> [Your assignment] Extract from the entries below, exactly as given, only the lines from the line containing "longest Te–neighbour distance" to the line containing "BiSbSe$_3$, 2D sheet", both lines included.

+++ Data provided

1. CsAuBr6 (space group P-1): r²SCAN+rVV10 shifted to the HSE06 gap zero-frequency electronic refractive index 2.28, ε_inf 5.18, refractive index at 589 nm 2.61, optical birefringence (λ → ∞) 0.468, birefringence value (Δn) at λ = 589 nm 0.668, absorption threshold for vertical transitions at α = 1 μm⁻¹ 2.40 eV
2. tetragonal Ba₂Tb₂Cu₂Ti₂O₁₁ (space group P4/mmm): r²SCAN+U NN Ti–O separation 1.86 Å, NN Cu–O separation 1.95 Å, NN Tb–O separation 2.41 Å, NN Ba–O separation 2.77 Å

| Formula | Space group | Functional | Remark | Highest Γ phonon frequency (with NAC) [cm⁻¹] |
|---|---|---|---|---|
| InTe | Fm-3m | GGA-PBE | the same as without the splitting, since it is a metal in PBE | 77.0 |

First-principles data

Formula & Case & Functional & Remark & E$_{a}$(D) of the defect (q = +1, 100–400 °C) [eV] & Base-10 logarithm of the diffusivity prefactor D$_{0}$ in cm²/s in the +1 charge state, 100–400 °C \\
\hline
interstitial hydrogen in low-density amorphous InGaZnO$_{4}$ (5.24 g/cm³) & 168-atom supercell, sample 4 & HSE06 (relaxed in HSE06) + transition-state theory with r2SCAN prefactors & a learned potential made the glass; the activation energy is too high, to judge by measurements & 1.23 & -2.5 \\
1. HgAg2SiSe4 (Pmn2_1): DFT-PBEsol computed band gap 0.00 eV
2. Ca3N2 (P-3m1), (11-20) surface, 7.7 Å film: hybrid DFT (HSE06) computed band gap 1.29 eV; vs measured: bulk Ca3N2 (α, anti-bixbyite, Ia-3): band gap = 1.55 eV
3. PbPdF6 (R-3m), (11-20) surface plane, 11.0 Å thick film: hybrid DFT (HSE06) computed band gap 3.19 eV
4. ZnBeTe2 (Pmc2_1), (010) surface plane, 21.4 Å thick film: HSE03 computed band gap 2.37 eV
Calculated properties

Q: What does optB88-vdW give for HfSnS2Se2 (P3m1) (at p = 2 GPa)?
A: The volume per atom is 23.7 Å³ per atom.

Task: estimate the GFN1-xTB (tight binding) result for NbMoS4 (P-6m2) (uniaxial [11-20] strain of +0.75%).
Answer: volume per atom 17.1 Å³ per atom

Q: What does rev-vdW-DF2 give for NaPO3 (sodium metaphosphate) (R3m)?
A: The volume per atom is 14.5 Å³ per atom.
As measured, NaPO3 (P21/c) has a volume of 13.12 Å³/atom (diffraction).

Q: What does LDA give for BaSe3 (barium triselenide) (P-421m) (uniaxial [100] strain of +1.5%)?
A: The volume per atom is 26.2 Å³ per atom.
Experiment gives unstrained BaSe3 (P-421m) a volume of 28.15 Å³/atom (diffraction).

Task: estimate the PBE result for Cr2CoTl (Fm-3m).
Answer: volume per atom 15.9 Å³ per atom

Q: What does r2SCAN+rVV10 give for Ni (I4/mmm)?
A: The volume per atom is 10.5 Å³ per atom.
As measured, Ni (Fm-3m) has a volume of 10.94 Å³/atom (diffraction).

Task: estimate the MACE-MPA-0 (machine-learned potential) result for Ba2Ge2O5S (Pmm2).
Answer: volume per atom 16.2 Å³ per atom

Task: estimate the PBE result for Ba2SbPO6 (Fm-3m).
Answer: volume per atom 13.6 Å³ per atom

Task: estimate the PET-MAD-S 1.6 (machine-learned potential) result for Li2BiNbO6 (R-3) (biaxially strained by +0.5% in the (0001) plane).
Answer: volume per atom 11.2 Å³ per atom

Q: What does MACE-MPA-0 (machine-learned potential) give for Ga2AlN3 (Cc)?
A: The volume per atom is 11.3 Å³ per atom.

Q: What does PBEsol give for Cs2Te (cesium telluride) (Fdd2)?
A: The volume per atom is 53.3 Å³ per atom.

Q: What does AM05 give for zinc-blende GaSb (F-43m)?
A: The volume per atom is 28.7 Å³ per atom.

Q: What does PBE give for SrBiCuS3 (Cmcm)?
A: The volume per atom is 23.1 Å³ per atom.

Task: estimate the PBE result for VWB4 (P-6m2).
Answer: volume per atom 8.8 Å³ per atom

Task: estimate the PBEsol result for ordered CdS0.6Se0.4 (R3m) (biaxially strained by +1% in the (0001) plane).
Answer: volume per atom 26.4 Å³ per atom

Q: What does PET-OMat-S (machine-learned potential) give for K2TiMoO6 (P4/mmm)?
A: The volume per atom is 12.4 Å³ per atom.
DFT results

compound  case  functional  remark  result
V_O with added N near the a-Al2O3/a-SiO2 interface  0.6 Å into the amorphous Al2O3 from interface 1  TASK  one site in one model; includes a wider rearrangement of the stack; the same calculation in HSE06 missed its lab check  ε(0/-1) − E_VBM, a-Al2O3 2.62 eV
interface-adjacent As vacancy in the Al2O3/In0.5Ga0.5As(001) heterostructure with a cation-terminated In0.5Ga0.5As surface  1.9 Å into the In0.5Ga0.5As from interface 2, the lower cation-terminated (001) face of In0.5Ga0.5As against Al2O3, at a site bonded to 2 Ga + 2 In  HSE06  one site in one model; one charge is only metastable; the defect moves or rebonds away from this site; includes a wider rearrangement of the stack; this method missed its lab check  ε(-2/-3) − E_VBM, a-Al2O3 2.76 eV; CTL (-2/-3) depth below the a-Al2O3 CBM 2.68 eV
interstitial H near the a-Al2O3/a-InGaZnO4 interface  0.5 Å into the amorphous InGaZnO4 from interface 1, bonded to 1 O at charge +1, bonded to 1 Ga + 1 Zn at charge -1  HSE06  one site in one model; one charge is only metastable; this method missed its lab check  ε(+1/-1) − E_VBM, a-Al2O3 3.59 eV; CTL (+1/-1) depth below the a-Al2O3 CBM 1.85 eV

Calculated properties

| compound | symmetry | method | B$_R$ (300 K, PBEsol) [GPa] |
|---|---|---|---|
| Cu2Si3P5 | Imm2 | PBEsol, Reuss's bound at 300 K | 101.1 |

Computed values

ZnAl₂TeSe₃ (space group P1, #1), electrons; HSE06 + SOC; thermoelectric power at 300 K and a carrier density of 1e+18 cm⁻³ -318 μV K⁻¹; thermoelectric power at 300 K and a carrier density of 1e+19 cm⁻³ -142 μV K⁻¹; thermoelectric power at 300 K and a carrier density of 1e+20 cm⁻³ -59 μV K⁻¹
DFT results

Calculations on BiO3Sc (space group R3c, rhombohedral) (in the unit cell of BiGaO3) with HSE06 hybrid DFT yield a theoretical VBM–CBM gap of 4.11 eV. Calculations on In6P5Sb (space group C222, orthorhombic) (in the unit cell of In6P5As) with DFT (PBEsol) yield a theoretical VBM–CBM gap of 0.36 eV. In experiments on In6P5Sb (alloy, F-43m), the band gap is 1.03 eV (film, 10 K, fit to optical absorption spectrum). With r2SCAN meta-GGA, we obtain for Ga2Se2Te (space group I41md) (-4.5% biaxial strain in the (110) plane, other dimensions held) a theoretical VBM–CBM gap of 1.84 eV. With DSH, we obtain for KNa3Te2 (space group P-4m2, tetragonal) a theoretical VBM–CBM gap of 3.60 eV. With HSE06 hybrid DFT, we obtain for AuCaSi (space group P-6m2, hexagonal) (in the unit cell of SrAuSi) a theoretical VBM–CBM gap of 0.00 eV. Calculations on ScInS2 (space group R-3m) with SCAN0 yield a theoretical VBM–CBM gap of 1.72 eV. With GW (G0W0 from r2SCAN), we obtain for Al2N5Sc3 (space group C2/m, monoclinic) a theoretical VBM–CBM gap of 1.75 eV. With MS-B86bl, we obtain for GaNaSe2 (space group I-42d, tetragonal) a theoretical VBM–CBM gap of 2.33 eV. Calculations on BaB2HfO6 (space group R-3) (+1% uniaxial strain along [11-20]) with M05-2X yield a theoretical VBM–CBM gap of 9.73 eV. Calculations on B2 VRu (space group Pm-3m) (-3% biaxial strain in the (111) plane, other dimensions held) with SCAN+rVV10 yield a theoretical VBM–CBM gap of 0.00 eV. As measured, unstrained VRu (CsCl type, Pm-3m) has a band gap of 0 eV (a metal, no gap). Calculations on Zn4SiGeO8 (space group F-43m) with r2SCAN+D3(BJ)-ATM yield a theoretical VBM–CBM gap of 2.73 eV. Calculations on CaS2 (space group Immm, orthorhombic) with LC-ωPBE yield a theoretical VBM–CBM gap of 6.42 eV. With HSE06 hybrid DFT, we obtain for As4GaIn4P (space group R3m, rhombohedral) a theoretical VBM–CBM gap of 0.52 eV. With r2SCANh, we obtain for BrClH2O2PbSr (space group Cm, monoclinic) a theoretical VBM–CBM gap of 4.44 eV. With HSE06 hybrid DFT, we obtain for Be3SeTe3Zn (space group R3m, rhombohedral) a theoretical VBM–CBM gap of 2.28 eV. Calculations on Se2V3 (space group I4/mmm, tetragonal) (in the unit cell of Nb3Se2) with HSE06 hybrid DFT yield a theoretical VBM–CBM gap of 0.00 eV. Calculations on Pb2S2SnTe (space group P-3m1, trigonal) (P = 4 GPa) with r2SCAN meta-GGA yield a theoretical VBM–CBM gap of 0.16 eV. With GW (G0W0 from HSE06), we obtain for Al4As3GaSb2 (space group R3m, rhombohedral) a theoretical VBM–CBM gap of 1.18 eV. With HSE06 hybrid DFT, we obtain for Hg2Mg2SSe3 (space group P3m1, trigonal) (in the unit cell of Cd2Hg2SSe3) a theoretical VBM–CBM gap of 0.91 eV. Calculations on Co2FeNiZr8 (space group P422, tetragonal) with HSE06 hybrid DFT yield a theoretical VBM–CBM gap of 0.00 eV. With r2SCAN meta-GGA, we obtain for β-Si3N4 (space group P63/m) (at 3 GPa) a theoretical VBM–CBM gap of 5.03 eV. As measured, Si3N4 (amorphous) at ambient pressure has a band gap of 5.0 eV (298 K). Calculations on stannite-type CdCu2GeTe4 (P = 1 GPa) with HSE06 hybrid DFT yield a theoretical VBM–CBM gap of 0.78 eV. With HSE06 hybrid DFT, we obtain for Cs3NbO9Ta2 (space group Cmmm, orthorhombic) a theoretical VBM–CBM gap of 2.85 eV. Calculations on GeInSbTe4 (space group R3m, rhombohedral) with HSE06 hybrid DFT yield a theoretical VBM–CBM gap of 0.47 eV.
Computed values

formula, symmetry, functional, remark, computed bandgap [eV], measured
Ca₂SnS₃, #71, DFT-HSE06, -, 1.9, -
Rb₂CeCu₃F₁₂, #166, r²SCAN+U, -, 1.7, -
KSb(PO₄)₂, #148, DFT-HSE06, -, 5.2, -
K₂TlAlF₆, #148, DFT-r2SCAN, -, 5.5, -
hydrogen (H), #194, DFT-HSE06, -, 10.2, "H2 (solid, P63/mmc): band gap 15.0 eV (solid molecular hydrogen)"
Ca₃AlP₃, #64, DFT-HSE06, -, 1.9, -
Ca₃Si₂As₄, #14, DFT-HSE06, -, 1.4, -
Ca₃HoSb₃, #9, DFT-HSE06, 4f levels left out, 1.0, -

BaSr$_2$Ru$_3$O$_9$ [Cmmm], -4.5% biaxial strain in the (100) plane
functional: DFT-PBE
theoretical energy band gap: 0.00 eV

Sr2NbTiO6 [P4/mmm]
functional: MACE-MPA-0 (machine-learned potential)
VRH shear modulus G: 89.23 GPa
Young's modulus (Voigt–Reuss–Hill average): 227.5 GPa
elastic stiffness c11: 283.6 GPa
elastic stiffness c12: 124.1 GPa
elastic stiffness c13: 94.31 GPa
elastic stiffness c33: 322.2 GPa

beta-zirconium nitride chloride, at 1.5 GPa
functional: PBE+D3(BJ)
static ε$_r$: 12.5

NbWV$_2$O$_8$ [P2/m], +1.5% uniaxial strain along [100]
functional: DFT-PBEsol
theoretical energy band gap: 0.00 eV

VMoSe5 [I4mm]
functional: revPBE
density of states within about 0.2 eV of the Fermi energy: 0.677 states/eV per atom

FeCo$_2$Ni [Cmmm], -0.5% biaxial strain in the (001) plane
functional: MACE-MPA-0 (machine-learned potential)
strain energy per atom: 0.569 meV atom⁻¹
average in-plane stress (tensile positive): -1.643 GPa

Ge$_3$Bi$_2$Te$_6$ [R3m], -0.5% biaxial strain in the (0001) plane
functional: r²SCAN+rVV10
unit cell dimension a: 4.223 Å
unit-cell parameter c: 65.06 Å
density: 6.949 g/cm^3
mean nearest-neighbor separation: 2.934 Å
shortest center-to-vertex distance in the Te coordination polyhedron: 2.807 Å
longest Te–neighbour distance in the first coordination sphere: 3.269 Å
experiment: unstrained Ge3Bi2Te6 (R3m): density 7.15 g/cm³ (directly measured density); unstrained Ge3Bi2Te6 (R3m): a = 4.273 Å (powder X-ray diffraction)

AgCu$_2$Sn [F$\bar{4}$3m]
functional: DFT (LDA)
heat of formation: 0.12 eV per atom

BiSbSe$_3$, 2D sheet
functional: DFT-PBEsol
electron affinity χ: 5.03 eV

hexagonal lithium phosphide [P6$_3$/mmc], +1% biaxial strain in the (0001) plane
functional: DFT-PBEsol
strain energy per atom: 1.058 meV atom⁻¹
average in-plane stress (tensile positive): 1.175 GPa

alpha-PbO2-type tin dioxide [Pbcn]
functional: DFT-PBEsol
remark: doubtful
static ε$_r$: 13.0
experiment: SnO2 (cassiterite, P42/mnm): static permittivity 14 (natural mineral grains)

GeGa$_2$Te$_4$ [R$\bar{3}$m], on the lattice of GeIn2Te4
functional: DFT-PBEsol
theoretical energy band gap: 0.00 eV

HfTaPd$_2$Si$_4$ [Pm], -1% biaxial strain in the (100) plane
functional: PET-OMat-S (machine-learned potential)
strain energy per atom: 1.887 meV atom⁻¹
average in-plane stress (tensile positive): -2.033 GPa

CoIr [P4mm]
functional: PW91
density of states within about 0.4 eV of the Fermi energy: 1.286 states/eV per atom
spin polarization near the Fermi level: -21.34 %
largest local magnetic moment (spin contribution): 1.788 μ_B

Ba$_2$AlSbO$_6$ [P4/mmm]
functional: HSEsol
theoretical minimum direct band gap: 1.885 eV

HfZr3C4 [C2/m], +3% biaxial strain in the (010) plane
functional: DFT-PBEsol
density of states within about 0.2 eV of the Fermi energy: 0.152 states/eV per atom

a-InGaZnO4 at a low density of 4.75 g/cm³, O atom (bonded to 1 In, 1 Ga and 1 Zn; 2.43 Å from the defect) at an O vacancy holding one H (charge -1; as H on metal; the missing O was bonded to 2 In, 1 Ga and 1 Zn; nearest metals Zn at 2.1 Å, Ga at 2.2 Å, In at 2.6 Å, Ga at 3.2 Å and In at 3.2 Å) by HSE06 on r2SCAN geometries (remark: such values missed their lab check; a learned potential made the glass; it may ionize in a larger cell; metals trap two of the electrons, and in HSE06 such forms are almost never as stable as charge +1; includes a lasting rearrangement of the glass) => quadrupole coupling C_Q of ¹⁷O 5.26 MHz
m-ZrO2, palladium interstitial (Pd_i) by r2SCAN with HSE06 band edges (remark: a lower state may be missing; a further charge may be stable) => lowest stable charge 0.00 e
DFT (PBEsol) predicts that ScNbB3 in Cmcm has a bulk modulus K of 235 GPa.

r2SCAN meta-GGA gives Mg3Te2Se in Immm a bulk modulus K of 54 GPa.

EAM (force field) predicts that PtNi3Cu2Al4 in P3m1 has a bulk modulus K of 91 GPa.

PET-MAD-S 1.6 (machine-learned potential) predicts that HfV3In2C2 in P3m1 has a bulk modulus K of 131 GPa.

SevenNet-0 (machine-learned potential) predicts that PdNi3In6 in P3m1 has a bulk modulus K of 96 GPa.

MACE-MPA-0 (machine-learned potential) predicts that IrNi2AgO6 in R3 has a bulk modulus K of 145 GPa.

r2SCAN meta-GGA gives CaAg2Sn in Pmmn (remark: doubtful: it relaxed to a cell whose proportions differ from the given one's by over 8%) a bulk modulus K of 41 GPa.

DFT (PBEsol) gives CuInSeS in Cc a bulk modulus K of 69 GPa.

r2SCAN meta-GGA predicts that BaTa2O6 in P-31m has a bulk modulus K of 98 GPa.

MACE-MPA-0 (machine-learned potential) predicts that Fe3Pt6MnNi2 in C2/m (remark: not the ground state) has a bulk modulus K of 200 GPa.

DFT (PBEsol) predicts that Ca2ScMoO6 in C2/m has a bulk modulus K of 164 GPa.

CHGNet 0.3.0 (machine-learned potential) gives Y2NiZnO6 in R-3 a bulk modulus K of 159 GPa.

First-principles data

With r2SCAN, we obtain for hexagonal Ta2Mn3Sn in P63/mmc, No. 194 an ω_p of 1.47 eV, a √⟨v_F²⟩ of 1.61 ×10⁵ m/s, a resistivity–mean free path product (ρλ) of 39.0 ×10⁻¹⁶ Ω m², a lowest Drude plasma frequency of 1.46 eV, a highest plasma frequency ω_p in any direction of 1.49 eV and a ρλ product along the best axis of 37.8 ×10⁻¹⁶ Ω m². Calculations on CsFePO4·6H2O in P1 with r2SCAN+U yield an occupation n_3p per P atom of 1.1, a P 3p-band center vs. VBM (occupied states) of -6.20 eV, an occupation n_2p per O atom of 5.1 and an O 2p-band center vs. VBM (occupied states) of -5.00 eV. With r2SCAN, we obtain for orthorhombic ErNiAl4 in Cmcm, No. 63 an optical absorption per unit volume of a small spherical particle in water between 400 and 700 nm of 12 μm²/μm³ and an optical absorption per unit volume of a small spherical particle in water between 700 and 1350 nm of 4.6 μm²/μm³. Calculations on orthorhombic TcAl6 in Cmcm, No. 63 with r2SCAN yield a stiffness matrix element C44 of 67.5 GPa, a stiffness matrix element C55 of 61.5 GPa and a stiffness matrix element C66 of 81.6 GPa.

{"compound": "Li3Au", "space_group": "Fm-3m", "method": "PBE+D4", "bulk modulus B [GPa]": 37}
{"compound": "ordered Mg0.75Cd0.25O", "space_group": "Pm-3m", "method": "PBEsol", "remark": "without LO-TO splitting", "highest phonon wavenumber at q = 0 (without LO–TO splitting) [cm^-1]": 568}
{"compound": "ordered Sn0.125Si0.375Ge0.5", "space_group": "P3m1", "method": "PET-MAD-S 1.6 (machine-learned potential)", "volume per atom [Å³ per atom]": 23.1}
{"compound": "InScO3", "space_group": "R32", "system": "at 4 GPa", "method": "PBEsol", "volume per atom [Å³ per atom]": 11.9}
{"compound": "α-quartz silicon(IV) oxide", "space_group": "P3221", "system": "(0001) plane strained biaxially by +0.8%", "method": "PBE", "volume per atom [Å³ per atom]": 13.6, "experiment": "unstrained SiO2 (P3121): volume = 12.58 Å³/atom (diffraction)"}
{"compound": "GeSb7", "space_group": "R3m", "method": "PBE", "minimum optical phonon frequency ω_min at the Γ point (imaginary modes negative) [cm^-1]": 43.67}
{"compound": "AgGdSSe", "space_group": "I41md", "method": "PBEsol", "calculated VBM–CBM gap [eV]": 0.66}
{"compound": "ordered GaP0.75As0.25", "space_group": "Amm2", "system": "at 6 GPa", "method": "PBE", "minimum optical phonon frequency ω_min at the Γ point (imaginary modes negative) [cm^-1]": 60.72, "average high-frequency dielectric constant": 10.68, "mean long-wavelength refractive index": 3.268}
{"compound": "Sn2SSeTe2", "space_group": "P3m1", "method": "LDA", "remark": "doubtful: it includes the strain energy of another functional's geometry", "ΔE_f [eV per atom]": -0.07}
{"compound": "GaScYN3", "space_group": "P3m1", "method": "HSE06", "calculated minimum direct energy gap [eV]": 2.929}
{"compound": "tetragonal PbTiO3", "space_group": "P4mm", "system": "+1.5% uniaxial strain along [110]", "method": "PBE", "static k value": 35.9, "experiment": "unstrained PbTiO3 (perovskite, P4mm): static permittivity = 200 (approximate value)"}
{"compound": "GaN", "space_group": "P63/mmc", "method": "WC", "energy relative to wurtzite [meV per atom]": 575.0}
{"compound": "AlGaNP", "space_group": "P3m1", "method": "vdW-DF-cx", "ΔE_f [eV per atom]": -0.49}
{"compound": "Y3InN4", "space_group": "R-3m", "method": "SevenNet-0 (machine-learned potential)", "volume per atom [Å³ per atom]": 14.4}
{"compound": "SrPt5", "space_group": "P6/mmm", "method": "PW91", "density of states within about 0.2 eV of the Fermi energy [states/eV per atom]": 0.578}
{"compound": "omega-elemental tantalum", "method": "PET-OMat-S (machine-learned potential)", "bulk modulus B [GPa]": 186, "experiment": "Ta (Im-3m): bulk modulus = 196 GPa (single crystal, 298 K, ultrasonic pulse superposition)"}
{"compound": "InB2N3", "space_group": "P-6m2", "method": "rev-vdW-DF2", "volume per atom [Å³ per atom]": 11.7}
{"compound": "NbSi5C6", "space_group": "P3m1", "system": "(0001) plane strained biaxially by -1.6%", "method": "PBEsol", "calculated VBM–CBM gap [eV]": 0.00}
{"compound": "MnO", "space_group": "R-3m", "system": "-3% biaxial strain in the (0001) plane", "method": "PBE", "magnetic moment per atom [μB/atom]": 0.00}
{"compound": "SnTiBa2O6", "space_group": "Pmm2", "system": "+1% [001] uniaxial strain", "method": "PBE", "calculated VBM–CBM gap [eV]": 1.77}
{"compound": "Sn2Ag3Au3", "space_group": "Amm2", "method": "MACE-MPA-0 (machine-learned potential)", "polycrystalline shear modulus in the Voigt-Reuss-Hill approximation [GPa]": 12.14, "polycrystalline Young's modulus (Hill) [GPa]": 34.56}
{"compound": "TbLa3V8As8", "space_group": "P4/mmm", "method": "PBE", "ΔE_f [eV per atom]": -0.79}
{"compound": "Pt3NiGe2Si2", "space_group": "Pm", "method": "MACE-MPA-0 (machine-learned potential)", "volume per atom [Å³ per atom]": 15.3}
{"compound": "tin(IV) oxide", "space_group": "P3221", "method": "HSE06@PBE", "calculated VBM–CBM gap [eV]": 3.29, "experiment": "SnO2 (phase not stated): band gap = 3.5 eV (before swift heavy ion irradiation)"}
Calculated properties

Compound, Theory, Remark, Work of separation W_sep [J/m^2]
Fm-3m Ag(111) on Fm-3m BaTe(100), r²SCAN+rVV10, this method failed a lab check: work of separation, 0.792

Simulation summary

compound  symmetry  case  method  relative change in the (0001) interplanar spacing [%]
Bi<sub>3</sub>SbS<sub>2</sub>Te<sub>4</sub>  R3m, #160  -1.2% isotropic strain within the (0001) plane  HSE06+D3  1.216
ZnTe  P63mc  -1% biaxial strain in the (0001) plane  r²SCAN  0.526
NiSbSn  R-3m, #166  -1.5% isotropic strain within the (0001) plane  r²SCAN  2.900
V2TiSi2C5  P3m1  -0.5% biaxial strain in the (0001) plane  r²SCAN  0.357
W<sub>3</sub>Se<sub>2</sub>Te<sub>4</sub>  P-6m2, #187  +2% isotropic strain within the (0001) plane  r2SCAN+rVV10  -0.810
InScZnO4  R3m  +2% biaxial strain in the (0001) plane  r²SCAN  -1.735
HfVMo2N4  P3m1  +0.5% biaxial strain in the (0001) plane  r²SCAN  -0.289
Y<sub>2</sub>C<sub>3</sub>N<sub>6</sub>  R-3c, #167  +1.2% isotropic strain within the (0001) plane  HSE06  -0.633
Task: estimate the r2SCAN meta-GGA result for TaOs (space group Pmma).
Answer: net moment 0.00 μB/atom

Q: What does r²SCAN+rVV10 give for LaCu₂(101̄1)/NaBr(100) (remark: this method failed a lab check: work of separation)?
A: The work of separation is 0.445 J/m².

Q: What does r²SCAN+rVV10 with HSE06 band edges give for the SrBr₂(001)/InP(100) interface?
A: The valence offset (film less substrate) is -2.53 eV and the conduction offset (film less substrate) is 1.59 eV.

Q: What does r²SCAN+rVV10 give for Cu₂ZnSiS₄(010)/hexagonal ZnS(101̄0) [4H polytype]?
A: The work of separation is 0.574 J/m², the shortest distance across is 2.29 Å and the interface dipole is -0.345 eV.

Task: estimate the r²SCAN+rVV10 result for RbDyS₂(112̄0)/SrTiO₃(100).
Answer: work of separation 0.976 J/m², shortest distance across 2.25 Å and interface dipole -0.361 eV

Q: What does r²SCAN+rVV10 with HSE06 band edges give for PtTeSe on MoTeSe?
A: The electron barrier from the lower sheet into the upper is -0.290 eV.

Q: What does r²SCAN+rVV10 with HSE06 band edges give for the cubic C(110)/trigonal SiO₂(101̄0) interface, fit 3?
A: The valence offset (film less substrate) is 2.65 eV and the conduction offset (film less substrate) is 0.0949 eV.

Task: estimate the r²SCAN+rVV10 result for Pm-3m CoAl(110) on P213 PtAl(110), fit 2.
Answer: work of separation 3.29 J/m², shortest distance across 2.28 Å and contact potential 0.270 eV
Within r2SCAN+rVV10 with HSE06 band edges, a manganese-on-indium substitution in silver cadmium indium sulfide AgCd₂InS₄ in I4̄2m, no. 121 is found to have an emission width at 300 K (electron capture at charge 0) of 0.28 eV. Within r2SCAN with HSE06 band edges, a nitrogen-on-oxygen substitution in lithium oxide Li₂O₂ in P6̄2m, no. 189 (2e site (0, 0, 0.31), in equilibrium with the decomposition products of the host) is found to have a formation energy with Fermi level at valence band top (charge +1) of 2.40 eV, a formation energy with Fermi level at valence band top (charge 0) of 3.37 eV and a formation energy with Fermi level at valence band top (charge -1) of 5.37 eV. Within r2SCAN with HSE06 band edges, a strontium-on-lanthanum antisite defect in strontium lanthanum oxide SrLa₂O₄ in Fd3̄m, no. 227 (at the defect's most favorable μ limit) (remark: further charges may be stable) is found to have a formation energy with Fermi level at valence band top (charge +1) of 1.86 eV, a formation energy with Fermi level at valence band top (charge 0) of 1.32 eV and a formation energy with Fermi level at valence band top (charge -1) of 2.20 eV. Hole self-trapping in silver copper sulfide AgCuS in Pnma, no. 62 was studied in r²SCAN (remark: no self-trapped carrier was found), where its trapping energy equals 0.00 eV. The (210) surface of LaInF6 in Fm-3m (ending in F over F and LaInF2, from the bulk band edges) was studied in HSE, where its electron affinity equals 2.38 eV. the barium cobalt germanide BaCoGe in P4/nmm, no. 129 was studied in r2SCAN+rVV10, where its nearest neighbours (Co–Ge) equals 2.37 Å and its nearest neighbours (Ba–Ge) equals 3.34 Å. AgBi₂O₃F in P2₁/m, no. 11 was studied in r2SCAN+rVV10, where its energy above hull equals 50 meV/atom, its cohesive energy equals 3.86 eV/atom, its density equals 8.77 g/cm³ and its formation energy with spin-orbit coupling equals -1.205 eV/atom. Within r²SCAN, the (110) surface of magnesium palladium silicide Mg₅Pd₁₀Si₁₆ in F4̄3m, no. 216 (top layer Si (out of 4 Si), then Mg₃Pd₄Si₄ and, on the other side, top layer 3 Si (out of 4 Si), then Mg) is found to have a mean surface energy of 1.24 J/m² and a mean tensile surface stress averaged over directions of 0.7 N/m.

++++++

> [Finished task]
longest Te–neighbour distance in the first coordination sphere: 3.269 Å
experiment: unstrained Ge3Bi2Te6 (R3m): density 7.15 g/cm³ (directly measured density); unstrained Ge3Bi2Te6 (R3m): a = 4.273 Å (powder X-ray diffraction)

AgCu$_2$Sn [F$\bar{4}$3m]
functional: DFT (LDA)
heat of formation: 0.12 eV per atom

BiSbSe$_3$, 2D sheet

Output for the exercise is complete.